What You’re Missing and Why It Matters

Once in a while I come across a book that feels like a gift. As if it was laid in my path with intention - the universe saying “here, this is what you need.” When I began reading You’re Not Listening, it felt kind of like that. Because here is a book that confirms so much that I’ve known to be true about the power and challenge of listening. Not only that, but Kate Murphy has taken the time to find all the science and research to back up these claims I’ve been making for so long based on theory and anecdotal experience.

In a nutshell, Murphy asserts that listening is hard and listening is important. I couldn’t agree more. Based on the science and our lived experience, Murphy writes that “…listening is no easy task. Our magnificent brains race along faster than others can speak, making us easily distracted. We overestimate what we already know and, mired in our arrogance, remain unaware of all we misunderstand. We also fear that if we listen too carefully, we might discover that our thinking is flawed or that another person’s emotions might be too much to bear. And so we retreat into our own heads, talk over one another, or reach for our phone” (pg 222).

When we approach active listening as a compulsory task, we miss the point. Because “listening is more of a mind-set than a checklist of dos and don’t s” (pg. 22). It’s more effective to approach listening as a meditative practice (pg. 73).

Besides reorienting our approach to listening, good listening takes some advanced cognitive functioning: “Good listeners have negative capability. They are able to cope with contradictory ideas and gray areas. Good listeners know there is usually more to the story than first appears and are not so eager for tidy reasoning and immediate answers, which is perhaps the opposite to being narrow-minded. …In the psychological literature, negative capability is known as cognitive complexity, which research shows is positively related to self-compassion and negatively related to dogmatism. Because they are able to listen without anxiety and are open to hearing all sides, people who are more cognitively complex are better able to store, retrieve, organize, and generate information…” (pg. 87).

This is a longer way of saying something I’ve believed for a long time, which is that the best mediators are those who are comfortable with ambiguity. I didn’t make that idea up, I heard someone else say that, but can’t for the life of me remember the source. (If you know, please let me know!)

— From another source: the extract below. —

First-principles data

Crystal; System; Functional; Remark; Result
gas-phase reaction InH2(OEt) → InH + EtOH; -; transition-state theory on CCSD(T)//PBE0-D3(BJ); not checked against measurements; "log10 of the high-pressure rate constant in s⁻¹ (200 °C) -6.6; log10 of the high-pressure rate constant in s⁻¹ (300 °C) -3.1; log10 of the high-pressure rate constant in s⁻¹ (400 °C) -0.7"
CHF3/a-SiO2 (dried surface, strained exposed Si, 1.4 free OH nm⁻²); coverage 0.69 × 10¹⁴ cm⁻², molecular state; r²SCAN+rVV10; "one small patch, and a learned potential made the glass; the surface is metastable, as it has a lower form"; "deformation energy of the surface 0.02 eV; deformation energy of the adsorbate 0.01 eV; interaction energy of the deformed adsorbate and surface -0.48 eV; nonlocal dispersion term of the adsorption energy -0.22 eV; zero-point energy change on adsorption 0.02 eV; highest harmonic wavenumber of the adsorbate 3135 cm-1"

There’s so much in this book that supports the practice of mediation based on close active listening and commitment to party self-determination. Here’s an example: “Again, the solutions to problems are often already within people, and just by listening, you help them access how best to handle things, now and also in the future” (pg. 148). Doesn’t that sound exactly like the principle of self-determination?!?! This passage goes on with some science to back up the claim: “Researchers at Vanderbilt University discovered that when mothers just listened, providing no assistance or critique, while their children explained the solutions to pattern recognition problems, it markedly improved the children’s later problem-solving ability - more so than if the children had explained the solution to themselves or repeated the solution over and over in their heads. Previous research has shown that adults provided with an attentive listener gave more detailed solutions with more alternative ideas and better justifications than solutions generated in isolation” (pg. 148).

There is one section of the book that I had more trouble with. Apparently there is quite a bit of research pointing to the positive nature of gossip. Murphy outlines the research and points out the conclusion that gossip has an overall positive impact on social behavior. I have a hard time swallowing this because I have been a victim of malicious gossip and have also witnessed other negative effects of gossip. But I am aware of the phenomenon of confirmation bias, meaning that we have a tendency to filter information and focus only on the facts that reinforce our beliefs. So I’m working on accepting the premise that gossip can be good.

Overall I am so excited about this book and have been recommending it to all of my students. If you are looking for an easy non-fiction read, I would totally recommend checking this one out. And let me know what you think!